Podcasts - 27.01.2026 - 08:00
What does late medieval mining have to do with our present day?
Why is the history of silver mines, princes and ‘teeming’ pit images of central importance when we think about freedom, growth and the crisis of the present?
In this episode, Wolfram Eilenberger talks to philosopher and early modern historian Dr Andreas Friedolin Lingg about epochal thresholds, promises of abundance and the question of whether our obsession with ‘growth’ is already a historical relic.
Andreas Lingg explains how mining gave rise to an ‘uninhibited economy’ based on the principle of ever-increasing wealth and seemingly inexhaustible resources. At the same time, political rule and economic investment became intertwined, causing traditional orders to slide and new forms of diversity, dynamism and risk to emerge. This constellation is reminiscent of current debates on digitalisation and artificial intelligence, in which the question of how much inequality democratic communities can tolerate is once again becoming virulent.

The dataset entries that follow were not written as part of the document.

Relaxed structures: Nb8V

In Nb8V, a fraction x of the V atoms was replaced by Zr. Every composition used one cell of 18 atoms with 2 of these sites, and the atoms and the lattice relaxed.

Nb8V (C2/m), relaxed in r2SCAN (VASP):
{"group": "C2/m", "cell": {"a": 10.301, "b": 9.824, "c": 3.265, "beta": 107.68}, "sites": [["Nb", "4g", 0, 0.3302, 0], ["Nb", "4i", 0.1698, 0.5, 0.6701], ["Nb", "8j", 0.1619, 0.1619, 0.6616], ["V", "2a", 0, 0, 0]]}

Nb8V (C2/m), relaxed in PBEsol (VASP):
{"group": "C2/m", "cell": {"a": 10.223, "b": 9.727, "c": 3.236, "beta": 108.11}, "sites": [["Nb", "4g", 0, 0.3303, 0], ["Nb", "4i", 0.1697, 0.5, 0.6695], ["Nb", "8j", 0.1623, 0.1622, 0.6622], ["V", "2a", 0, 0, 0]]}

Nb16ZrV (C2/m), relaxed in PBEsol (VASP):
{"group": "C2/m", "cell": {"a": 10.306, "b": 9.798, "c": 6.541, "beta": 108.13}, "sites": [["Nb", "4g", 0, 0.3333, 0], ["Nb", "4h", 0, 0.3319, 0.5], ["Nb", "4i", 0.1669, 0.5, 0.834], ["Nb", "4i", 0.1679, 0.5, 0.3337], ["Nb", "8j", 0.1673, 0.1666, 0.34], ["Nb", "8j", 0.1673, 0.1681, 0.8269], ["V", "2c", 0, 0, 0.5], ["Zr", "2a", 0, 0, 0]]}

Nb8Zr (C2/m), relaxed in r2SCAN (VASP):
{"group": "C2/m", "cell": {"a": 10.537, "b": 10.021, "c": 3.318, "beta": 107.98}, "sites": [["Nb", "4g", 0, 0.3365, 0], ["Nb", "4i", 0.1636, 0.5, 0.6631], ["Nb", "8j", 0.1742, 0.1741, 0.6738], ["Zr", "2a", 0, 0, 0]]}

Nb8Zr (C2/m), relaxed in PBEsol (VASP):
{"group": "C2/m", "cell": {"a": 10.429, "b": 9.908, "c": 3.288, "beta": 108.14}, "sites": [["Nb", "4g", 0, 0.3359, 0], ["Nb", "4i", 0.1641, 0.5, 0.6639], ["Nb", "8j", 0.1732, 0.1732, 0.6731], ["Zr", "2a", 0, 0, 0]]}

Dr Andreas Friedolin Lingg is a philosopher and historian specialising in the history of economic ideas and the economic and intellectual history of the early modern period. He teaches and conducts research at Witten/Herdecke University, among other places, where he is a research assistant, project manager and research officer at the WittenLab. He is also a member of the board of directors at the International Centre for Sustainable and Just Transformation (tra:ce). Previously, he was a Kenneth E. Boulding Fellow at the University of Mannheim and is currently a Hans Christoph Binswanger Fellow at the St. Gallen Collegium.